G. Camarillo et. al.                                          [Page 6]


Internet Draft                    SIP                  November 29, 2002


   The UAC should be ready to temporarily demultiplex them based on the
   RTP SSRCs and send a new offer within the early dialog as soon as the
   offer/answer rules allow it.

4 Ringback Tone Generation

   In the PSTN, telephone switches typically play ringback tones to the
   caller to indicate that the called user is being alerted. When, where
   and how these ringback tones are generated has been standardized
   (i.e., the local exchange of the callee generates a standardized
   ringback tone while the callee is being alterted). A standardized
   approach to provide this type of feedback for the user makes sense in
   a homogeneous environment such as the PSTN, where all the terminals
   have a similar user interface.

   This homogeneity is not found among SIP user agents. SIP user agents
   have different capabilities, different user interfaces and may be
   used to establish sessions that do not involve audio at all. Because
   of this, the way a SIP UA provides the user with information about
   the progress of session establishment is a matter of local policy.
   This local policy in a given SIP UA has two main inputs; the status
   of the INVITE transaction and the availability of incoming early
   media.

   The status of the INVITE transaction is given by the status code of
   the latest response (e.g., 180 Ringing). The availability of incoming
   early media is given by the offer/answer model and its direction
   attributes and the intention attribute.

   For example, a POTS-like SIP UA could implement the following local
   policy:

        1.   If there is at least one audio stream in sendrecv or
             recvonly mode, play out the audio received over that
             stream.

        2.   If the callee is being alerted and there are no audio
             streams in sendrecv or recvonly mode, play a locally-
             generated ringback tone to the user.

   And a SIP UA with a graphical user interface could follow the local
   policy below:

        1.   If there are audio or/and video streams in sendrecv or
             recvonly mode, play out whatever it is received over those
             streams.

        2.   If the callee is being alerted, display the message "The



G. Camarillo et. al.                                          [Page 7]


Internet Draft                    SIP                  November 29, 2002


             callee is being alerted" for the user.
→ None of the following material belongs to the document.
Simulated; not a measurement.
{"material": "monolayer MoSSe (Se side down) on Mg(10-10)", "family": "contacts to monolayer semiconductors", "design": {"channel": "Se-down-MoSSe", "contact": "Mg", "face": "(10-10)"}, "system": "monolayer MoSSe (Se side down) on Mg(10-10)", "channel": "MoSSe (Se side down)", "contact": "Mg", "contact_structure": "hcp", "contact_face": "(10-10)", "method": "One unstrained sheet on a slab of the contact, relaxed in r²SCAN+rVV10 by our DFT code, with 0.1 eV of Gaussian smearing, from a structure that the learned potential PET-MAD had chosen and relaxed. The free sheet's HSE06 band edges, with spin–orbit shifts from r²SCAN in VASP, are placed by the electrostatic potential at the sheet's innermost atoms. The values are the cells' weighted mean.", "check_against_measurements": {"summary": "Against published spectra of 18 monolayers on clean conductors (such as those of Bruix et al.), hole barriers were 0.20 eV off (root mean square, and 0.64 at worst), and the change from one channel to another 0.13 eV off, while three monolayer transistors' electron barriers (Xing et al. and Liu et al.) were 0.16 to 0.63 eV under the calculated ones. The change from one contact to another is much less sure: in those spectra it was 0.23 eV off, no better than predicting no change (0.20), and in devices, mostly of thicker flakes that were calculated as one sheet, it was 0.34 eV off against 0.42, a gain that rests on one laboratory's series, with only 5 of 14 large calculated changes measured at half their size or more. One more measured contact gave no result, as its relaxation didn't settle. A later comparison, with one spectrum each of MoSSe, WSSe, PtTe₂, phosphorene, arsenene and PbI₂ (such as that of Sakano et al.), was worse: their hole barriers were 0.38 eV off (0.73 for phosphorene), and a change of channel 0.41 eV, against 0.73 for predicting none. Beyond those, only the dichalcogenides of Mo and W, PtSe₂, InSe and GaSe were compared. The other properties, the metallic compounds and most of the other contacts weren't.", "properties": {"electron barrier": {"bar": "missed, with an error of 0.23 eV in a change of contact in spectra, against 0.20 for predicting no change, though it met the bar in devices and, over all the spectra, for a change of channel", "least_change_taken_as_resolved": "0.45 eV"}, "hole barrier": {"bar": "missed, with an error of 0.23 eV in a change of contact in spectra, against 0.20 for predicting no change, though it met the bar in devices and, over all the spectra, for a change of channel", "least_change_taken_as_resolved": "0.45 eV"}}, "failed": {"a barrier's change between two contacts, against spectra": "an error in a change of 0.23 eV, against a bar of 0.40 and 0.20 for predicting no change, though it beat that against devices"}}, "limits": "This is an ideal, clean and static contact to an undoped sheet, unlike a metal that is evaporated straight onto one. The free sheet's edges are moved rigidly, which leaves out the contact's screening of the gap and the mixing of their states. Barriers read from transistors can be far lower. Only pure Fe, Co and Ni have spin, and no charge density wave is looked for, though a contact's free top layer can relax into one. The sheet can shift one thin slab's work function by up to about 0.3 eV.", "notes": ["its edges are moved with the potential at its middle, so once carriers enter a band that lies on one side, the barriers can be off by about 0.3 eV"], "caution": "Some of these results are doubtful; see the notes after them.", "definitions": "The electron barrier is the sheet's conduction edge less the Fermi level, and the hole barrier the Fermi level less its valence edge. The spacing is between the two facing planes of atoms. The work of separation parts the two without letting either relax.", "free_sheet": {"structure": "Janus 2H", "lattice_A": [3.237, 3.237], "ionisation_energy_eV": 5.588, "electron_affinity_eV": 3.641}, "values": {"electron_barrier_eV": 0.567, "hole_barrier_eV": 1.381, "work_function_of_slab_underside_eV": 3.734, "vacuum_level_change_on_adding_sheet_eV": 1.215, "rigid_work_of_separation_J_per_m2": 0.547, "spacing_between_outer_planes_A": 2.65}, "cells": [{"contact_thickness": "8 planes", "contact_strains": [0.0376, -0.037], "area_A2": 81.65, "weight": 0.5, "values": {"electron_barrier_eV": 0.577, "hole_barrier_eV": 1.37, "work_function_of_slab_underside_eV": 3.779, "vacuum_level_change_on_adding_sheet_eV": 1.182, "rigid_work_of_separation_J_per_m2": 0.531, "spacing_between_outer_planes_A": 2.66}, "largest_force_eV_per_A": 0.011, "structure_from_learned_potential": {"cell_A": [[3.237, 0.0, 0.0], [-1.618, 25.227, 0.0], [0.0, 0.0, 28.978]], "symbols": ["Mo", "S", "Se", "Mo", "S", "Se", "Mo", "S", "Se", "Mo", "S", "Se", "Mo", "S", "Se", "Mo", "S", "Se", "Mo", "S", "Se", "Mo", "S", "Se", "Mo", "S", "Se", "Mg", "Mg", "Mg", "Mg", "Mg", "Mg", "Mg", "Mg", "Mg", "Mg", "Mg", "Mg", "Mg", "Mg", "Mg", "Mg", "Mg", "Mg", "Mg", "Mg", "Mg", "Mg", "Mg", "Mg", "Mg", "Mg", "Mg", "Mg", "Mg", "Mg", "Mg", "Mg", "Mg", "Mg", "Mg", "Mg", "Mg", "Mg", "Mg", "Mg"], "positions_A": [[1.082, -0.167, 20.373], [1.077, 1.676, 21.932], [1.075, 1.702, 18.694], [2.696, 2.608, 20.398], [2.696, 4.477, 21.944], [2.699, 4.51, 18.752], [1.079, 5.445, 20.424], [1.072, 7.288, 21.978], [1.074, 7.303, 18.736], [2.69, 8.21, 20.436], [2.685, 10.093, 21.967], [2.687, 10.092, 18.779], [1.067, 11.044, 20.438], [1.062, 12.903, 21.973], [1.063, 12.889, 18.734], [2.68, 13.814, 20.423], [2.68, 15.709, 21.937], [2.679, 15.675, 18.739], [1.064, 16.638, 20.398], [1.066, 18.511, 21.922], [1.066, 18.493, 18.691], [2.685, 19.432, 20.376], [2.686, 21.311, 21.898], [2.681, 21.289, 18.677], [1.07, 22.233, 20.358], [1.079, 24.102, 21.898], [1.08, 24.129, 18.688], [-1.279, 20.227, 16.053], [-0.944, 15.193, 16.004], [-0.637, 10.095, 16.003], [-0.343, 4.998, 16.004], [-0.02, -0.042, 16.046], [0.505, 17.699, 15.156], [0.831, 12.637, 15.206], [1.126, 7.55, 15.211], [1.431, 2.489, 15.162], [0.152, 22.707, 15.115], [0.324, 20.182, 13.312], [0.647, 15.136, 13.312], [0.971, 10.091, 13.312], [1.295, 5.046, 13.312], [1.618, 0.0, 13.312], [2.104, 17.659, 12.44], [2.428, 12.614, 12.44], [2.751, 7.568, 12.44], [3.075, 2.523, 12.44], [1.78, 22.704, 12.44], [1.942, 20.182, 10.551], [2.266, 15.136, 10.551], [2.589, 10.091, 10.551], [2.913, 5.046, 10.551], [3.237, 0.0, 10.551], [0.486, 17.659, 9.708], [0.809, 12.614, 9.708], [1.133, 7.568, 9.708], [1.456, 2.523, 9.708], [0.162, 22.704, 9.708], [0.324, 20.182, 7.786], [0.647, 15.136, 7.786], [0.971, 10.091, 7.786], [1.295, 5.046, 7.786], [1.618, 0.0, 7.786], [2.104, 17.659, 7.0], [2.428, 12.614, 7.0], [2.751, 7.568, 7.0], [3.075, 2.523, 7.0], [1.78, 22.704, 7.0]]}, "structure_after_dft": {"cell_A": [[3.237, 0.0, 0.0], [-1.618, 25.227, 0.0], [0.0, 0.0, 28.978]], "symbols": ["Mo", "S", "Se", "Mo", "S", "Se", "Mo", "S", "Se", "Mo", "S", "Se", "Mo", "S", "Se", "Mo", "S", "Se", "Mo", "S", "Se", "Mo", "S", "Se", "Mo", "S", "Se", "Mg", "Mg", "Mg", "Mg", "Mg", "Mg", "Mg", "Mg", "Mg", "Mg", "Mg", "Mg", "Mg", "Mg", "Mg", "Mg", "Mg", "Mg", "Mg", "Mg", "Mg", "Mg", "Mg", "Mg", "Mg", "Mg", "Mg", "Mg", "Mg", "Mg", "Mg", "Mg", "Mg", "Mg", "Mg", "Mg", "Mg", "Mg", "Mg", "Mg"], "positions_A": [[1.085, -0.163, 20.386], [1.081, 1.68, 21.932], [1.079, 1.717, 18.688], [2.699, 2.624, 20.419], [2.699, 4.48, 21.963], [2.7, 4.527, 18.751], [1.08, 5.444, 20.46], [1.072, 7.292, 22.001], [1.071, 7.314, 18.759], [2.688, 8.225, 20.478], [2.68, 10.104, 21.997], [2.68, 10.1, 18.786], [1.06, 11.044, 20.478], [1.055, 12.916, 21.99], [1.054, 12.89, 18.749], [2.672, 13.826, 20.454], [2.67, 15.727, 21.944], [2.667, 15.678, 18.73], [1.052, 16.646, 20.414], [1.061, 18.527, 21.913], [1.06, 18.498, 18.672], [2.681, 19.44, 20.379], [2.683, 21.322, 21.883], [2.677, 21.3, 18.651], [1.066, 22.248, 20.361], [1.082, 24.108, 21.894], [1.083, 24.146, 18.668], [-1.28, 20.219, 16.093], [-0.934, 15.197, 16.034], [-0.634, 10.091, 16.037], [-0.346, 4.985, 16.04], [-0.027, -0.052, 16.082], [0.524, 17.702, 15.168], [0.841, 12.638, 15.227], [1.123, 7.545, 15.231], [1.418, 2.476, 15.184], [0.153, 22.698, 15.122], [0.324, 20.182, 13.314], [0.647, 15.136, 13.314], [0.971, 10.091, 13.314], [1.295, 5.046, 13.314], [1.618, 0.0, 13.314], [2.104, 17.659, 12.453], [2.428, 12.614, 12.453], [2.751, 7.568, 12.453], [3.075, 2.523, 12.453], [1.78, 22.704, 12.453], [1.942, 20.182, 10.522], [2.266, 15.136, 10.522], [2.589, 10.091, 10.522], [2.913, 5.046, 10.522], [3.237, 0.0, 10.522], [0.486, 17.659, 9.706], [0.809, 12.614, 9.706], [1.133, 7.568, 9.706], [1.456, 2.523, 9.706], [0.162, 22.704, 9.706], [0.324, 20.182, 7.768], [0.647, 15.136, 7.768], [0.971, 10.091, 7.768], [1.295, 5.046, 7.768], [1.618, 0.0, 7.768], [2.104, 17.659, 6.986], [2.428, 12.614, 6.986], [2.751, 7.568, 6.986], [3.075, 2.523, 6.986], [1.78, 22.704, 6.986]]}}, {"contact_thickness": "10 planes", "contact_strains": [0.0376, -0.037], "area_A2": 81.65, "weight": 0.5, "values": {"electron_barrier_eV": 0.556, "hole_barrier_eV": 1.391, "work_function_of_slab_underside_eV": 3.69, "vacuum_level_change_on_adding_sheet_eV": 1.249, "rigid_work_of_separation_J_per_m2": 0.563, "spacing_between_outer_planes_A": 2.639}, "largest_force_eV_per_A": 0.01, "structure_from_learned_potential": {"cell_A": [[3.237, 0.0, 0.0], [-1.618, 25.227, 0.0], [0.0, 0.0, 31.731]], "symbols": ["Mo", "S", "Se", "Mo", "S", "Se", "Mo", "S", "Se", "Mo", "S", "Se", "Mo", "S", "Se", "Mo", "S", "Se", "Mo", "S", "Se", "Mo", "S", "Se", "Mo", "S", "Se", "Mg", "Mg", "Mg", "Mg", "Mg", "Mg", "Mg", "Mg", "Mg", "Mg", "Mg", "Mg", "Mg", "Mg", "Mg", "Mg", "Mg", "Mg", "Mg", "Mg", "Mg", "Mg", "Mg", "Mg", "Mg", "Mg", "Mg", "Mg", "Mg", "Mg", "Mg", "Mg", "Mg", "Mg", "Mg", "Mg", "Mg", "Mg", "Mg", "Mg", "Mg", "Mg", "Mg", "Mg", "Mg", "Mg", "Mg", "Mg", "Mg", "Mg"], "positions_A": [[1.079, -0.164, 23.125], [1.074, 1.679, 24.684], [1.072, 1.705, 21.447], [2.693, 2.61, 23.15], [2.694, 4.48, 24.697], [2.696, 4.513, 21.506], [1.077, 5.448, 23.177], [1.07, 7.291, 24.731], [1.072, 7.306, 21.489], [2.688, 8.212, 23.19], [2.683, 10.096, 24.721], [2.685, 10.095, 21.533], [1.064, 11.047, 23.191], [1.06, 12.906, 24.726], [1.06, 12.891, 21.486], [2.678, 13.817, 23.176], [2.678, 15.712, 24.69], [2.677, 15.678, 21.492], [1.061, 16.642, 23.15], [1.062, 18.514, 24.675], [1.063, 18.496, 21.443], [2.682, 19.435, 23.128], [2.683, 21.314, 24.65], [2.678, 21.292, 21.429], [1.067, 22.236, 23.11], [1.076, 24.104, 24.65], [1.078, 24.132, 21.44], [-1.277, 20.226, 18.808], [-0.942, 15.194, 18.76], [-0.637, 10.096, 18.76], [-0.345, 4.996, 18.76], [-0.02, -0.044, 18.799], [0.508, 17.699, 17.899], [0.831, 12.637, 17.95], [1.122, 7.55, 17.955], [1.427, 2.488, 17.906], [0.152, 22.706, 17.858], [0.324, 20.182, 16.072], [0.647, 15.136, 16.072], [0.971, 10.091, 16.072], [1.295, 5.046, 16.072], [1.618, 0.0, 16.072], [2.104, 17.659, 15.178], [2.428, 12.614, 15.178], [2.751, 7.568, 15.178], [3.075, 2.523, 15.178], [1.78, 22.704, 15.178], [1.942, 20.182, 13.312], [2.266, 15.136, 13.312], [2.589, 10.091, 13.312], [2.913, 5.046, 13.312], [3.237, 0.0, 13.312], [0.486, 17.659, 12.443], [0.809, 12.614, 12.443], [1.133, 7.568, 12.443], [1.456, 2.523, 12.443], [0.162, 22.704, 12.443], [0.324, 20.182, 10.56], [0.647, 15.136, 10.56], [0.971, 10.091, 10.56], [1.295, 5.046, 10.56], [1.618, 0.0, 10.56], [2.104, 17.659, 9.71], [2.428, 12.614, 9.71], [2.751, 7.568, 9.71], [3.075, 2.523, 9.71], [1.78, 22.704, 9.71], [1.942, 20.182, 7.793], [2.266, 15.136, 7.793], [2.589, 10.091, 7.793], [2.913, 5.046, 7.793], [3.237, 0.0, 7.793], [0.486, 17.659, 7.0], [0.809, 12.614, 7.0], [1.133, 7.568, 7.0], [1.456, 2.523, 7.0], [0.162, 22.704, 7.0]]}, "structure_after_dft": {"cell_A": [[3.237, 0.0, 0.0], [-1.618, 25.227, 0.0], [0.0, 0.0, 31.731]], "symbols": ["Mo", "S", "Se", "Mo", "S", "Se", "Mo", "S", "Se", "Mo", "S", "Se", "Mo", "S", "Se", "Mo", "S", "Se", "Mo", "S", "Se", "Mo", "S", "Se", "Mo", "S", "Se", "Mg", "Mg", "Mg", "Mg", "Mg", "Mg", "Mg", "Mg", "Mg", "Mg", "Mg", "Mg", "Mg", "Mg", "Mg", "Mg", "Mg", "Mg", "Mg", "Mg", "Mg", "Mg", "Mg", "Mg", "Mg", "Mg", "Mg", "Mg", "Mg", "Mg", "Mg", "Mg", "Mg", "Mg", "Mg", "Mg", "Mg", "Mg", "Mg", "Mg", "Mg", "Mg", "Mg", "Mg", "Mg", "Mg", "Mg", "Mg", "Mg", "Mg"], "positions_A": [[1.083, -0.162, 23.102], [1.08, 1.683, 24.647], [1.078, 1.719, 21.403], [2.698, 2.627, 23.134], [2.698, 4.483, 24.68], [2.699, 4.53, 21.468], [1.079, 5.447, 23.176], [1.07, 7.294, 24.718], [1.07, 7.317, 21.475], [2.687, 8.228, 23.195], [2.68, 10.107, 24.714], [2.678, 10.104, 21.504], [1.059, 11.048, 23.195], [1.054, 12.92, 24.707], [1.053, 12.893, 21.464], [2.671, 13.83, 23.17], [2.67, 15.73, 24.661], [2.667, 15.681, 21.447], [1.053, 16.649, 23.13], [1.061, 18.53, 24.629], [1.06, 18.502, 21.384], [2.68, 19.442, 23.094], [2.683, 21.325, 24.599], [2.677, 21.303, 21.367], [1.066, 22.252, 23.078], [1.081, 24.111, 24.611], [1.082, 24.15, 21.382], [-1.284, 20.216, 18.834], [-0.936, 15.196, 18.771], [-0.634, 10.092, 18.772], [-0.346, 4.987, 18.773], [-0.027, -0.049, 18.817], [0.523, 17.701, 17.924], [0.841, 12.639, 17.986], [1.123, 7.546, 17.991], [1.418, 2.478, 17.942], [0.151, 22.698, 17.878], [0.324, 20.182, 16.078], [0.647, 15.136, 16.078], [0.971, 10.091, 16.078], [1.295, 5.046, 16.078], [1.618, 0.0, 16.078], [2.104, 17.659, 15.199], [2.428, 12.614, 15.199], [2.751, 7.568, 15.199], [3.075, 2.523, 15.199], [1.78, 22.704, 15.199], [1.942, 20.182, 13.309], [2.266, 15.136, 13.309], [2.589, 10.091, 13.309], [2.913, 5.046, 13.309], [3.237, 0.0, 13.309], [0.486, 17.659, 12.474], [0.809, 12.614, 12.474], [1.133, 7.568, 12.474], [1.456, 2.523, 12.474], [0.162, 22.704, 12.474], [0.324, 20.182, 10.561], [0.647, 15.136, 10.561], [0.971, 10.091, 10.561], [1.295, 5.046, 10.561], [1.618, 0.0, 10.561], [2.104, 17.659, 9.748], [2.428, 12.614, 9.748], [2.751, 7.568, 9.748], [3.075, 2.523, 9.748], [1.78, 22.704, 9.748], [1.942, 20.182, 7.807], [2.266, 15.136, 7.807], [2.589, 10.091, 7.807], [2.913, 5.046, 7.807], [3.237, 0.0, 7.807], [0.486, 17.659, 7.052], [0.809, 12.614, 7.052], [1.133, 7.568, 7.052], [1.456, 2.523, 7.052], [0.162, 22.704, 7.052]]}}], "notes_on_the_results": {"notes": ["the sheet is polar, so its ionisation energy and affinity are those of the side that faces the contact; on the free sheet's far side the vacuum level differs from that side's by +0.74 eV, in r²SCAN", "some of the sheet's atoms lie about a bond's length from the contact's, so mixed states may lie in its gap"]}, "run_times": ["starting structure from the learned potential PET-MAD, 2 runs (67 to 77 atoms): 57 to 59 s each on 16 vCPUs (AMD EPYC).", "r²SCAN+rVV10 relaxation in our DFT code, 2 runs (67 to 77 atoms): 491 to 1,067 s each on 16 vCPUs (AMD EPYC).", "r²SCAN+rVV10 single point in our DFT code (67 atoms): 126 s on 16 vCPUs (AMD EPYC).", "r²SCAN+rVV10 single points on the whole and its two parts in our DFT code, 2 runs (67 to 77 atoms): 316 to 627 s each on 16 vCPUs (AMD EPYC, Intel Xeon).", "r²SCAN+rVV10 single point in our DFT code (77 atoms): 134 s on 60 vCPUs (Intel Xeon)."]}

        3.   If a provisional response other than alerting is received,
             display its reason phrase to the user (e.g., Trying, Call
             is Being Forwarded, Queued)

   Note that while it is not desirable to standardize a common local
   policy to be followed by every SIP UA, a particular subset of more or
   less homogeneous SIP UAs could use the same local policy by
   convention. Examples of such subsets of SIP UAs may be "all the
   PSTN/SIP gateways" or "every 3G IMS terminal". However, defining the
   particular common policy that such groups of SIP devices may use is
   outside the scope of this document.

5 Interactions with Preconditions

   RFC 3312 [5] defines a framework for preconditions for SIP. The
   negotiation of preconditions does not interact with the negotiation
   or early media. Every precondition has a direction attribute (e.g.,
   QoS in the sendonly direction) that may differ from the direction
   attribute of the media stream. Since the presence of early media is
   signalled with the latter attribute, there are no interactions
   between preconditions and early media.

   For example, a UA can request sendrecv QoS for a media stream that
   will be in recvonly mode for early media and will be set to sendrecv
   when the session is accepted.

6 Examples

   The following examples assume SIP UAs following the local policy
   below:

        1.   If there is at least one audio stream in sendrecv or
             recvonly mode, play out the audio received over that
             stream.

        2.   If the callee is being alerted and there are no audio
             streams in sendrecv or recvonly mode, play a locally-
             generated ringback tone to the user.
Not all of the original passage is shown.